Last week, Facebook shut down my account.

No warning, no clear explanation, and just like that, years of contacts, groups, pages, conversations, and resources….gone.

I felt frustrated. And after a day or two when it all sank in, I felt so angry. Can they just do that? Yep, appearantly they can.

But then I started feeling something different…

Relief.

Social media has played an important role in growing my business over the last decade, but it was never the foundation.

From the very beginning, I made a decision that turned out to be one of the smartest business decisions I’ve ever made.

I didn’t just build on social platforms.

I built my own.

  • My podcasts.
  • My network of guests.
  • My community.
  • My websites.
  • My email lists.

Places where I could connect directly with the people I wanted to serve. Platforms I actually own.

Losing my Facebook account reminded me how easy it is to confuse visibility with success.

We spend so much time trying to be seen on our socials. Trying to get in front of more people.

We are posting, commenting, creating, connecting. On the LinkedIns and Instagrams. Keeping up with trends that change faster than we can.
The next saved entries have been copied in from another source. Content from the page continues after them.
{"compound": "nitrided SiO2 on Si0.75Ge0.25(110) strained to Si", "system": "model's 2 Si atoms bonded to two Si, one Ge and one O in the Si0.75Ge0.25 in a stack", "method": "PBEsol on HSE06 geometries", "remark": "atoms' shifts narrowly missed their lab check; one small model of the interface; the frozen core made Si's shifts 12% too large in test molecules", "mean initial-state Si 2p binding energy shift relative to the average in the Si₀.₇₅Ge₀.₂₅ interior [eV]": 0.11, "lowest initial-state contribution to the silicon 2p chemical shift from the mean peak position inside the Si₀.₇₅Ge₀.₂₅ [eV]": 0.09, "maximum initial-state Si 2p binding energy with the mean line inside the Si₀.₇₅Ge₀.₂₅ taken as zero [eV]": 0.12}
{"compound": "reaction Al(acac)(CH3)* → Al(acac)* + CH3* on Rh(211)", "system": "acac: acetylacetonate", "method": "RPBE//rev-vdW-DF2", "activation energy from the adsorbed reactant [eV]": 0.08}
{"compound": "the gas-phase ion-pair formation e⁻ + Hf(OEt)2 → Hf(OEt)⁺ + OEt⁻ + e⁻", "method": "CCSD(T)//ωB97X-D3(BJ)", "remark": "not checked against measurements; spin-contaminated", "thermochemical threshold at 0 K [eV]": 9.68}
{"compound": "gaseous Ru(OMe)2", "system": "name: dimethoxoruthenium", "method": "PBE0-D3(BJ)//ωB97X-D3(BJ)", "remark": "not checked against measurements; a ground state's spin is unsure", "adiabatic ionization energy [eV]": 7.76}
{"compound": "amorphous InGaZnO4", "system": "Ga atom (bonded to 4 O; 2.71 Å from the defect) at interstitial H (charge -1; as H on metal; nearest metals In at 1.8 Å, In at 2.0 Å, Ga at 2.7 Å, Zn at 2.7 Å and Zn at 3.0 Å)", "method": "r²SCAN", "remark": "not checked against measurements; a learned potential made the glass; usually not the lowest form at this charge; includes a lasting rearrangement of the glass; without the cell's charged background, about 0.2 eV higher per unit of positive charge; with the core hole its sign may differ", "Ga 1s XPS binding energy shift (initial-state approximation) referenced to the mean of all Ga sites in the defect-free film [eV]": -0.32, "initial-state Ga 1s core-level binding energy shift relative to the same atom in the defect-free structure [eV]": -0.01}
{"compound": "amorphous In-Ga-Zn oxide (In:Ga:Zn = 3:1:1)", "system": "O atom (bonded to 4 In and 1 Ga; to 3 In and 1 Ga without the defect; 2.93 Å from the defect) at interstitial H (charge -1; as H on metal; nearest metals In at 1.8 Å, Ga at 1.8 Å, In at 3.1 Å, Ga at 3.1 Å and In at 3.4 Å)", "method": "LAK on r2SCAN geometries", "remark": "such values missed their lab check; a learned potential made the glass; usually not the lowest form at this charge", "¹⁷O C_Q [MHz]": 0.76}
{"compound": "gaseous MoO2(OEt)⁺", "system": "singlet, cation of: ethoxodioxomolybdenum", "method": "ωB97X-D3(BJ)", "length of the shortest bond between central Mo and ligand O [Å]": 1.649, "maximum centre-to-ligand Mo–O distance [Å]": 1.781, "O-Mo-O bond angle (min.) [°]": 106, "θ_max(O–Mo–O) [°]": 110}
{"compound": "the reaction Al(CH3)Br* → Al(CH3)* + Br* on Al-terminated γ-TiAl(110)", "method": "RPBE//rev-vdW-DF2", "remark": "this method puts whole depositions too far uphill", "reaction energy at infinite separation of the adsorbed species [eV]": 0.05}
{"compound": "SiH3OCH(CH2N(CH3)2)(CH3) adsorbed on Ni(111)", "method": "detailed balance with unit sticking on rev-vdW-DF2", "remark": "this method missed its lab check on binding energies", "log₁₀ of the desorption rate coefficient in s⁻¹ at 200 °C": 8.3, "log₁₀ of the desorption rate coefficient in s⁻¹ at 300 °C": 9.8, "log₁₀ of the desorption rate coefficient in s⁻¹ at 400 °C": 10.7}
{"compound": "Cu", "space_group": "Fm-3m, No. 225", "system": "impurity-diffusion jump of one manganese atom into a neighboring copper vacancy, jump vector (0, 0.5, 0.5) in fractional coordinates, jump length 2.53 Å", "method": "r²SCAN", "remark": "not checked against measurements", "energy barrier Eb [eV]": 0.55}
{"compound": "wurtzite-structure AlN with 6.25% anion-site occupancy by oxygen and 2.08% charge-compensating metal-site vacancies", "system": "(0001) film at +3% biaxial strain, Al47N45O3 cell, single domain", "method": "r²SCAN", "remark": "not checked against measurements", "piezoelectric constant e33 [C m⁻²]": 2.08, "piezoelectric constant e31 [C m⁻²]": -0.52, "piezoelectric constant e15 [C m⁻²]": -0.12, "e31,f [C m⁻²]": -1.28}
{"compound": "surface reaction SiHOH_ads → OH_ads + SiH_ads on tetragonal WSi₂(112), Si termination", "method": "harmonic transition-state theory on r2SCAN+rVV10//rev-vdW-DF2", "remark": "the same calculation in rev-vdW-DF2 missed its lab check on barriers; a lower minimum than the products' lies just after the saddle", "log10 of the backward rate constant in site⁻¹ s⁻¹ at 300 °C and unit coverages": 5.4}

And yes, visibility matters. It’s one of the main reasons people come to me for support.

They’re building a business, a coaching practice, a personal brand, a social impact venture.

They want more people to know they exist.

So they ask:

“How can I get more visibility?”

When the more important question actually is:

“What is my visibility built on?”

Because visibility built entirely on borrowed platforms can disappear overnight. Visibility built on assets you own grows over time.

Over the past week, I’ve reflected a lot on where I’ve been investing my attention lately. And if I’m honest, it was invested on platforms I don’t control.

LinkedIn included.

I genuinely value the conversations, relationships, and opportunities that happen here. Social media can be a wonderful bridge. But it shouldn’t be the destination.

So I’ll be more mindful, investing in the platforms I actually own, where deeper conversations can happen and where my work isn’t dependent on someone else’s rules.

And yes, I will still be checking in here and my ego will probably be hurt a little if nobody sees or likes this post. I’ve had a few of those recently. You probably did too. Ouch, right?!

But maybe some of you will read this and think:

“She has a point.”

And maybe you’ll decide it’s time to shift your attention on building something you own, too.